What to produce ▸
From the passage on cap&trade that follows, list the three levels of emissions-regulating activities, and state for each one how the passage describes the situation there in the paragraph that begins "EcoSecurities’ Marc Stuart began the discussion".
[Passage Boundary: Start]
Companies that successfully shift to low-spew practices profit. Protections would be built into the legislated system, in the form of an apportioning of free and auctioned allowances, to protect industries that cannot do business without spew. There would also be protections for consumers, in the form of rebated auction revenues.
A small portion of offsets would likely be included in a cap&trade system that allow companies to pay for greenhouse gas emissions (GhG) cuts in emerging economies rather than make cuts in their own operations because GhGs are, after all, a universal and not a local problem.
The basic wisdom of cap&trade is that it gives business interests the opportunity to control their own destinies in the shift to an emissions-constrained economy.
EcoSecurities’ Marc Stuart began the discussion by reminding everybody there are three levels of emissions-regulating activities. At the international level, emissions controls are stymied by the failure of the community of nations to get a potent agreement at the December Copenhagen meeting. At the national level, emissions controls are stymied by the deadlock in the Senate. At the local level, several states and groups of states are making impressive but inadequate progress.
The panelists agreed that for the time being the local level is where the action is but none was without hope for higher-level movement.
Gero and Margolis agreed the Senate’s gridlock, made worse by the Massachusetts election, nevertheless opens the door to finding some kind of measure that can get bipartisan support.
CantorCO2e CEO Josh Margolis explained why he believes Senate action remains a real possibility. First he referred to EPA Director Lisa Jackson’s newly declared power to regulate GhGs through the legal weight of the Clean Air Act (CAA) and the Supreme Court’s 2007 ruling that GhGs were indeed a threat to human health and therefore subject to the CAA. Margolis then said Senators may very well realize they prefer a cap&trade bill with an allocation of emissions allowances to “looking Lisa Jackson in the eye” and challenging her to use a command-and-control EPA regulation system.
[Passage Boundary: End]
[Given material Boundary: Start]
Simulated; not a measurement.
{"defect": "Al in place of Mo", "place": "in the electrode's outer plane at interface 1", "stack": "monoclinic HfO₂(010) between Mo(110) electrodes with 5.6 more O per nm²", "series": ["The electrode's outermost Mo site at interface 1, in a stack of monoclinic HfO₂(010) between Mo(110) electrodes with 5.6 more O per nm², by what takes it", "Al in place of Mo, in a stack of monoclinic HfO₂(010) between Mo(110) electrodes with 5.6 more O per nm², by its depth"], "model": "The clean cell has 255 atoms and an area of 107 Å², with sides of 10.6 and 10.2 Å. It repeats the electrode and the oxide with no vacuum, so it's a shorted capacitor with two interfaces, whose outer planes of metal are 21.5 Å apart. The electrode is 5 atomic planes of bcc Mo(110). It's strained by +2.5% and −1.0% in the plane, to fit the oxide, which has r²SCAN's lattice. The oxide has 6 O atoms beyond its formula for each interface. From interface 1 to 2, its planes of 8 cations have 14, 16, 16, 16, 16, 16, 16 and 14 O atoms before, between and after them. The learned potential PET-MAD annealed its faces from 2200 K, with springs that kept the electrode whole and the layers from mixing. r²SCAN took the lowest of 3 such stacks, tried 14 local disturbances on it (none of the last round lowered it by over 0.06 eV), and relaxed its atoms and period. It is one model, and a real interface has many structures.", "method": "Plane-wave PAW DFT, with waves that fade out about a cutoff of 510 eV and end at 561, a shifted 2×2×1 k-mesh and 0.2 eV of Gaussian smearing, extrapolated to none. The meta-GGA r²SCAN relaxed all the atoms. The screened hybrid HSE06, the meta-GGA LAK and the GGA PBEsol are single points on its structures. Each functional's last run had a search for lower electronic states, and a free spin unless a note says otherwise. A hybrid gives the oxide the widest gap of these, and is the least suited to the metal. The learned potential PET-MAD relaxed 11 starts at this site. r²SCAN relaxed 1 of the resulting forms. Before r²SCAN's lowest form was chosen, another learned potential relaxed 64 distortions of the best so far, and r²SCAN relaxed 1 of the new forms that it gave. The lattice is the clean stack's. Every formation energy includes r²SCAN's step to a 4×4×1 mesh, which is +0.02 eV. The oxide's band edges are its bulk's in the same functional, lined up by the potential at its inner atoms. The cell is neutral, so any charge on the defect comes from the electrodes, whose Fermi level sets it. Every value is for this cell's 9.4 × 10¹³ defects per cm², with no correction to a lone defect. Inside the oxide that density favours smaller charges, lowers a positive defect's levels and raises a negative one's. No value has vibrations or temperature.", "known_errors": "Against 10 measured barriers for electrons, in stacks with stoichiometric interfaces, HSE06 was 1.34 eV off on average (42% of their size), mostly too low. That failed our check, as it did no better between like cases than predicting no change. Against 8 measured barriers for electrons, in stacks with oxidised interfaces, HSE06 was 0.80 eV off on average (25% of their size), mostly too low. That failed our check, as it did no better between like cases than predicting no change. A defect's shift of the barrier had the measured sign in 9 of 9 cases in HSE06, as a median over sites, though 7 of those medians were under 0.1 eV. No formation energy or size of a shift was checked. Where this model's barriers differ from a real gate's, a defect inside the oxide can take another charge there, and its energy differs by about its charge times that. In r²SCAN, doubling the cell's area (at one k-point) lowered the formation energies of charged defects inside the oxide by 0.07 to 0.21 eV in HfO₂ (four cases, averaging 3.5% of their mean size) and by 0.4 to 0.5 eV in SiO₂ (three, 23%). It moved two in amorphous Al₂O₃ by −0.1 and +0.7 eV, the second of which had rebuilt the small cell's glass, and two at an interface by up to 0.06 eV. A harder search, from other random starts, agreed within 0.02 eV in 22 of 23 sampled cases, and lowered one O vacancy in a glass by 1.4 eV (23%). Both used only PET-MAD. Further starts from another learned potential lowered 5 of 50 cases by over 0.1 eV, by a median of 0.4 eV (19%) and up to 4.8, and the method says whether this case had those. No search annealed, so a lower form can still be missed, above all in a glass.", "conventions": "A formation energy exchanges atoms with fcc Al and bcc Mo. A solid element has its r²SCAN structure and no spin, and a hybrid's energy for a metal is a doubtful zero. Edges and peaks count from the Fermi level, and the near atoms' places from the defect, with z rising through the oxide from interface 1 to 2. The barrier runs from the Fermi level to the oxide's conduction edge. The bands' shift fades towards a far electrode because the two are shorted. The barrier's shift follows that of the bands back to the nearer interface, and a positive one raises the electrode's effective work function.", "the_site_in_the_clean_stack_in_r²SCAN": [{"atom": "Mo75", "bonds_angstrom": ["O 2.18", "O 2.22", "Mo 2.56", "Mo 2.64", "Mo 2.66", "Mo 2.68", "Mo 2.88", "Mo 3.07", "Mo 3.12", "Mo 3.14", "Mo 3.19"], "bader_charge": 0.45}], "formation_energy_eV": {"HSE06": -1.28, "LAK": -1.12, "r²SCAN": -1.16, "PBEsol": -1.03}, "electron_barrier_of_the_clean_interface_eV": {"HSE06": 1.72, "LAK": 1.47, "r²SCAN": 1.32, "PBEsol": 1.06}, "shift_of_that_barrier_eV": {"HSE06": -0.02, "LAK": -0.02, "r²SCAN": -0.02, "PBEsol": -0.02}, "agreement_of_the_functionals": {"formation_energy": "the same sign in all, with a spread of 0.25 eV, or 22% of its mean size", "shift_of_the_barrier": "within 0.02 eV of zero in all, with a spread of 0.00 eV"}, "relaxed_structure": {"r²SCAN": {"bonds_angstrom": {"Al256": {"O80": 1.88, "O76": 1.89, "Mo60": 2.67, "Mo57": 2.76, "Mo71": 2.97, "Mo59": 3.05, "Mo72": 3.17}}, "broken_bonds_angstrom": {"Mo67–O81": 3.15}, "largest_move_of_a_host_atom_angstrom": {"within 5 Å": 0.73, "beyond": 0.24}, "near_atoms_angstrom": {"Al256": [0.0, 0.0, 0.0], "O80": [0.57, 0.97, 1.51], "O76": [-0.97, -1.05, 1.23], "Mo60": [-1.15, 0.99, -2.19], "Mo74": [-0.05, -2.72, 0.07], "Mo68": [0.36, 2.71, -0.11], "Mo57": [1.33, -1.03, -2.19], "Mo63": [-2.8, -0.57, 0.11], "Mo71": [2.88, 0.71, -0.14], "O244": [1.23, -2.04, 1.77], "Mo59": [-1.39, -1.71, -2.1], "Hf88": [0.1, -0.54, 3.03], "O81": [-2.53, 0.96, 1.51], "Mo72": [-2.33, 2.14, -0.09], "Mo58": [1.58, 1.64, -2.21], "Mo70": [2.53, -1.94, 0.01], "Hf84": [1.79, 2.4, 2.62]}}}, "other_minima_without_the_electronic_search": {"r²SCAN": [{"eV_higher": 0.06, "bonded_to": "five Mo and two O"}]}, "electrons": {"HSE06": {"oxide_edges_nearest_the_defect_in_the_clean_stack_eV": {"valence": -3.96, "conduction": 1.72}, "bader_charges": {"Al256": 1.7, "O80": -1.51, "O76": -1.46, "Mo60": -0.24, "Mo57": -0.05, "Mo71": 0.02, "Mo59": 0.0}, "their_changes_from_the_clean_stack": {"O80": -0.16, "O76": -0.15, "Mo60": -0.3, "Mo57": -0.12, "Mo71": 0.0, "Mo59": -0.03}, "spin_on_the_near_atoms_muB": 0.0, "shift_of_the_oxide's_bands_eV_by_distance_from_that_interface": {"4 Å": 0.0, "8 Å": -0.01, "11 Å": -0.01, "14 Å": -0.01, "17 Å": 0.0}}, "LAK": {"oxide_edges_nearest_the_defect_in_the_clean_stack_eV": {"valence": -3.34, "conduction": 1.47}, "bader_charges": {"Al256": 1.6, "O80": -1.5, "O76": -1.45, "Mo60": -0.22, "Mo57": -0.01, "Mo71": 0.02, "Mo59": 0.02}, "their_changes_from_the_clean_stack": {"O80": -0.15, "O76": -0.14, "Mo60": -0.3, "Mo57": -0.09, "Mo71": 0.0, "Mo59": -0.03}, "spin_on_the_near_atoms_muB": 0.0, "shift_of_the_oxide's_bands_eV_by_distance_from_that_interface": {"4 Å": 0.0, "8 Å": -0.01, "11 Å": -0.01, "14 Å": -0.01, "17 Å": 0.0}}, "r²SCAN": {"oxide_edges_nearest_the_defect_in_the_clean_stack_eV": {"valence": -3.26, "conduction": 1.32}, "bader_charges": {"Al256": 1.68, "O80": -1.49, "O76": -1.44, "Mo60": -0.23, "Mo57": -0.04, "Mo71": 0.02, "Mo59": 0.0}, "their_changes_from_the_clean_stack": {"O80": -0.16, "O76": -0.16, "Mo60": -0.29, "Mo57": -0.1, "Mo71": 0.01, "Mo59": -0.03}, "spin_on_the_near_atoms_muB": 0.0, "shift_of_the_oxide's_bands_eV_by_distance_from_that_interface": {"4 Å": 0.0, "8 Å": -0.01, "11 Å": -0.01, "14 Å": -0.01, "17 Å": 0.0}}, "PBEsol": {"oxide_edges_nearest_the_defect_in_the_clean_stack_eV": {"valence": -2.92, "conduction": 1.06}, "bader_charges": {"Al256": 1.62, "O80": -1.44, "O76": -1.39, "Mo60": -0.19, "Mo57": -0.05, "Mo71": 0.02, "Mo59": -0.02}, "their_changes_from_the_clean_stack": {"O80": -0.17, "O76": -0.17, "Mo60": -0.23, "Mo57": -0.1, "Mo71": 0.01, "Mo59": -0.03}, "spin_on_the_near_atoms_muB": 0.0, "shift_of_the_oxide's_bands_eV_by_distance_from_that_interface": {"4 Å": 0.0, "8 Å": -0.01, "11 Å": -0.01, "14 Å": -0.01, "17 Å": 0.0}}}, "run_times": ["search of the defect's forms with the learned potential PET-MAD (255 atoms): 136 s on 16 vCPUs (Intel Xeon).", "relaxation with r²SCAN, 3 runs (255 atoms): 154 to 725 s each on 16 vCPUs (AMD EPYC).", "single point with r²SCAN, 4 runs (255 atoms): 282 to 1,642 s each on 32 vCPUs (AMD EPYC, Intel Xeon).", "relaxations with a learned potential, and not DFT (255 atoms): 15 s on one shared H100.", "single point with HSE06 (255 atoms): 253 s on one H100.", "single point with HSE06 (255 atoms): 280 s on one H200.", "single point with LAK, 2 runs (255 atoms): 1,455 to 1,968 s each on 32 vCPUs (AMD EPYC).", "single point with PBEsol, 2 runs (255 atoms): 464 to 977 s each on 32 vCPUs (AMD EPYC)."]}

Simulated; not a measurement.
{"series": "(CH3)3CN* → CH3C(CH2)(CH3)N* + H*, on the clean faces of conductors", "what_changes": "the face", "about": "These values are gathered from the members' own records, and the series may have further members that aren't given here. A pair of members is compared in the methods that have both. The methods disagree on it if two put it in opposite orders, each by more than any stated margin, and it's otherwise too close to tell if one is within that margin. Signs are counted likewise. A percentage is null where the mean size is within the margin. Agreement between methods doesn't show that they're right.", "quantities": [{"quantity": "the reaction's energy, in eV", "methods_and_checks": ["Plane-wave PAW DFT. rev-vdW-DF2 made the structures and vibrations, from starts that learned potentials proposed, and r²SCAN+rVV10, optB88-vdW and RPBE are single points on those structures. optB88-vdW is close kin to rev-vdW-DF2, so their agreement shows little, and RPBE has no dispersion, so it binds large fragments too weakly. A star marks what is adsorbed. Each fragment is alone in its cell on a clean face, where a film that grows is crowded and rough. Energies are electronic, with no zero-point energy unless they say so. Against 9 binding energies of H, O and small molecules on Ru, Rh and Ir, derived from measurements, the mean absolute error was 0.33 eV (29% of the mean size) in rev-vdW-DF2, 0.49 (43%) in r²SCAN+rVV10, 0.33 (29%) in optB88-vdW and 0.29 (25%) in RPBE. In rev-vdW-DF2, all of them were too strong. RPBE's error is mostly that of NH₃ and two alkanes, which it binds too weakly or not at all. In rev-vdW-DF2, 7 differences between them of over 0.2 eV (0.61 on average) were 25% off, and 100% had the right sign. So rev-vdW-DF2 missed our pass mark (0.2 eV and 25%, with differences under 50% off and 85% right in sign). Trends between faces are barely tested. No measured case had a halogen, a precursor or a large ligand, or was on Mo or a compound."], "members": [{"member": "Al₃Ta(110)", "rev-vdW-DF2": 0.88, "r²SCAN+rVV10": 1.02, "optB88-vdW": 0.87, "RPBE": 0.98}, {"member": "Mo(110)", "rev-vdW-DF2": -0.26, "r²SCAN+rVV10": -0.32, "optB88-vdW": -0.15, "RPBE": -0.01}, {"member": "Mo(111)", "rev-vdW-DF2": -0.18, "r²SCAN+rVV10": -0.28, "optB88-vdW": -0.11, "RPBE": -0.01}, {"member": "Mo(321)", "rev-vdW-DF2": -0.69, "r²SCAN+rVV10": -0.79, "optB88-vdW": -0.62, "RPBE": -0.28}, {"member": "Mo₃Si(110)", "rev-vdW-DF2": 0.27, "r²SCAN+rVV10": 0.25, "optB88-vdW": 0.37, "RPBE": 0.46}, {"member": "Mo₅Si₃(110)", "rev-vdW-DF2": 0.05, "r²SCAN+rVV10": 0.02, "optB88-vdW": 0.08, "RPBE": 0.12}, {"member": "TaSi₂(10-12)", "rev-vdW-DF2": -0.34, "r²SCAN+rVV10": -0.49, "optB88-vdW": -0.32, "RPBE": -0.21}, {"member": "W(110)", "rev-vdW-DF2": -0.32, "r²SCAN+rVV10": -0.48, "optB88-vdW": -0.18, "RPBE": -0.12}, {"member": "hexagonal MoSi₂(10-11)", "rev-vdW-DF2": 0.22, "r²SCAN+rVV10": 0.11, "optB88-vdW": 0.25, "RPBE": 0.37}, {"member": "tetragonal MoSi₂(110)", "rev-vdW-DF2": 0.5, "r²SCAN+rVV10": 0.62, "optB88-vdW": 0.52, "RPBE": 0.68}, {"member": "tetragonal MoSi₂(112)", "note": "CH3C(CH2)(CH3)N* moves an atom of the slab by 0.76 Å, so it doesn't simply lie on the face as that was cut.", "rev-vdW-DF2": -0.4, "r²SCAN+rVV10": -0.52, "optB88-vdW": -0.41, "RPBE": -0.38}, {"member": "tetragonal WSi₂(112)", "rev-vdW-DF2": -0.52, "r²SCAN+rVV10": -0.66, "optB88-vdW": -0.52, "RPBE": -0.52}, {"member": "β-Mo₂N(001)", "rev-vdW-DF2": -0.08, "r²SCAN+rVV10": -0.05, "optB88-vdW": 0.02, "RPBE": 0.13}, {"member": "ε-TaN(10-11)", "rev-vdW-DF2": -0.48, "r²SCAN+rVV10": -0.53, "optB88-vdW": -0.47, "RPBE": -0.33}], "agreement": {"margin": 0.05, "all methods but RPBE": {"on_each_member's_sign": {"agree": 12, "disagree": 0, "too_close_to_tell": 2}, "on_each_pair's_order": {"agree": 81, "disagree": 0, "too_close_to_tell": 10}}, "all methods": {"on_each_member's_sign": {"agree": 10, "disagree": 1, "too_close_to_tell": 3}, "on_each_pair's_order": {"agree": 77, "disagree": 2, "too_close_to_tell": 12}}, "r²SCAN+rVV10 against rev-vdW-DF2": {"on_each_member's_sign": {"agree": 12, "disagree": 0, "too_close_to_tell": 2}, "on_each_pair's_order": {"agree": 82, "disagree": 0, "too_close_to_tell": 9}, "mean_difference": -0.0536, "mean_absolute_difference_as_percent_of_the_mean_size": 25.6, "mean_absolute_difference_in_changes_between_members_as_percent_of_their_mean_size": 21.3}, "optB88-vdW against rev-vdW-DF2": {"on_each_member's_sign": {"agree": 12, "disagree": 0, "too_close_to_tell": 2}, "on_each_pair's_order": {"agree": 86, "disagree": 0, "too_close_to_tell": 5}, "mean_difference": 0.0486, "mean_absolute_difference_as_percent_of_the_mean_size": 13.9, "mean_absolute_difference_in_changes_between_members_as_percent_of_their_mean_size": 11.4}, "RPBE against rev-vdW-DF2": {"on_each_member's_sign": {"agree": 10, "disagree": 1, "too_close_to_tell": 3}, "on_each_pair's_order": {"agree": 82, "disagree": 2, "too_close_to_tell": 7}, "mean_difference": 0.159, "mean_absolute_difference_as_percent_of_the_mean_size": 43.0, "mean_absolute_difference_in_changes_between_members_as_percent_of_their_mean_size": 22.5}}}, {"quantity": "the barrier, as the rise from the reactants to the highest of them, the top and the products, in eV", "methods_and_checks": ["Plane-wave PAW DFT. rev-vdW-DF2 made the structures and vibrations, from starts that learned potentials proposed, and r²SCAN+rVV10, optB88-vdW and RPBE are single points on those structures. optB88-vdW is close kin to rev-vdW-DF2, so their agreement shows little, and RPBE has no dispersion, so it binds large fragments too weakly. A star marks what is adsorbed. Each fragment is alone in its cell on a clean face, where a film that grows is crowded and rough. Energies are electronic, with no zero-point energy unless they say so. Against 15 barriers of small molecules on Ru, Rh, Ir and NiAl, derived from measurements (three are those of functionals that match molecular beams, one of them RPBE), the mean absolute error was 0.41 eV (46% of the mean size) in rev-vdW-DF2, 0.50 (55%) in r²SCAN+rVV10, 0.35 (39%) in optB88-vdW and 0.16 (18%) in RPBE. On average rev-vdW-DF2 put the 7 from the gas 0.56 eV (77%) too low, the 5 splittings on the surface 0.29 eV (31%) too low and the 3 recombinations 0.28 eV (22%) too high. In rev-vdW-DF2, 29 differences between them of over 0.2 eV (0.87 on average) were 58% off, and 86% had the right sign. So rev-vdW-DF2 missed our pass mark (0.2 eV and 25%, with differences under 50% off and 85% right in sign). RPBE met it. Trends between faces are barely tested. No measured case had a halogen, a precursor or a large ligand, or was on Mo or a silicide."], "members": [{"member": "Al₃Ta(110)", "rev-vdW-DF2": 1.87, "r²SCAN+rVV10": 1.98, "optB88-vdW": 1.96, "RPBE": 2.02}, {"member": "Mo(110)", "rev-vdW-DF2": 0.86, "r²SCAN+rVV10": 0.9, "optB88-vdW": 0.95, "RPBE": 1.01}, {"member": "Mo(111)", "rev-vdW-DF2": 0.64, "r²SCAN+rVV10": 0.65, "optB88-vdW": 0.73, "RPBE": 0.81}, {"member": "Mo(321)", "rev-vdW-DF2": 0.8, "r²SCAN+rVV10": 0.88, "optB88-vdW": 0.88, "RPBE": 1.24}, {"member": "Mo₃Si(110)", "rev-vdW-DF2": 1.34, "r²SCAN+rVV10": 1.39, "optB88-vdW": 1.42, "RPBE": 1.47}, {"member": "Mo₅Si₃(110)", "note": "The minimum just after the top is shallow, and lies 1.60 eV above the products apart. The way on from there wasn't followed, so the barrier may be too low.", "rev-vdW-DF2": 1.62, "r²SCAN+rVV10": 1.71, "optB88-vdW": 1.66, "RPBE": 1.77}, {"member": "TaSi₂(10-12)", "note": "The top moves an atom of the slab by 0.85 Å, so it doesn't simply lie on the face as that was cut.", "rev-vdW-DF2": 1.6, "r²SCAN+rVV10": 1.63, "optB88-vdW": 1.68, "RPBE": 1.85}, {"member": "W(110)", "rev-vdW-DF2": 0.85, "r²SCAN+rVV10": 0.87, "optB88-vdW": 0.95, "RPBE": 0.98}, {"member": "hexagonal MoSi₂(10-11)", "note": "The top moves an atom of the slab by 1.24 Å, so it doesn't simply lie on the face as that was cut.", "rev-vdW-DF2": 1.72, "r²SCAN+rVV10": 1.76, "optB88-vdW": 1.82, "RPBE": 2.03}, {"member": "tetragonal MoSi₂(110)", "rev-vdW-DF2": 1.11, "r²SCAN+rVV10": 1.22, "optB88-vdW": 1.21, "RPBE": 1.27}, {"member": "tetragonal MoSi₂(112)", "note": "CH3C(CH2)(CH3)N* moves an atom of the slab by 0.76 Å, so it doesn't simply lie on the face as that was cut.", "rev-vdW-DF2": 1.81, "r²SCAN+rVV10": 1.79, "optB88-vdW": 1.91, "RPBE": 1.85}, {"member": "tetragonal WSi₂(112)", "rev-vdW-DF2": 1.68, "r²SCAN+rVV10": 1.56, "optB88-vdW": 1.67, "RPBE": 1.69}, {"member": "β-Mo₂N(001)", "rev-vdW-DF2": 0.8, "r²SCAN+rVV10": 0.85, "optB88-vdW": 0.88, "RPBE": 0.95}, {"member": "ε-TaN(10-11)", "rev-vdW-DF2": 1.1, "r²SCAN+rVV10": 1.16, "optB88-vdW": 1.19, "RPBE": 1.22}], "agreement": {"margin": 0.05, "all methods but RPBE": {"on_each_member's_sign": {"agree": 14, "disagree": 0}, "on_each_pair's_order": {"agree": 77, "disagree": 2, "too_close_to_tell": 12}}, "all methods": {"on_each_member's_sign": {"agree": 14, "disagree": 0}, "on_each_pair's_order": {"agree": 73, "disagree": 6, "too_close_to_tell": 12}}, "r²SCAN+rVV10 against rev-vdW-DF2": {"on_each_member's_sign": {"agree": 14, "disagree": 0}, "on_each_pair's_order": {"agree": 78, "disagree": 2, "too_close_to_tell": 11}, "mean_difference": 0.0393, "mean_absolute_difference_as_percent_of_the_mean_size": 4.7, "mean_absolute_difference_in_changes_between_members_as_percent_of_their_mean_size": 12.3}, "optB88-vdW against rev-vdW-DF2": {"on_each_member's_sign": {"agree": 14, "disagree": 0}, "on_each_pair's_order": {"agree": 81, "disagree": 0, "too_close_to_tell": 10}, "mean_difference": 0.0793, "mean_absolute_difference_as_percent_of_the_mean_size": 6.3, "mean_absolute_difference_in_changes_between_members_as_percent_of_their_mean_size": 5.3}, "RPBE against rev-vdW-DF2": {"on_each_member's_sign": {"agree": 14, "disagree": 0}, "on_each_pair's_order": {"agree": 76, "disagree": 4, "too_close_to_tell": 11}, "mean_difference": 0.169, "mean_absolute_difference_as_percent_of_the_mean_size": 13.3, "mean_absolute_difference_in_changes_between_members_as_percent_of_their_mean_size": 21.7}}}]}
[Given material Boundary: End]
Written solution ▸
- International level: emissions controls are stymied by the failure of the community of nations to get a potent agreement at the December Copenhagen meeting.
- National level: emissions controls are stymied by the deadlock in the Senate.
- Local level: several states and groups of states are making impressive but inadequate progress.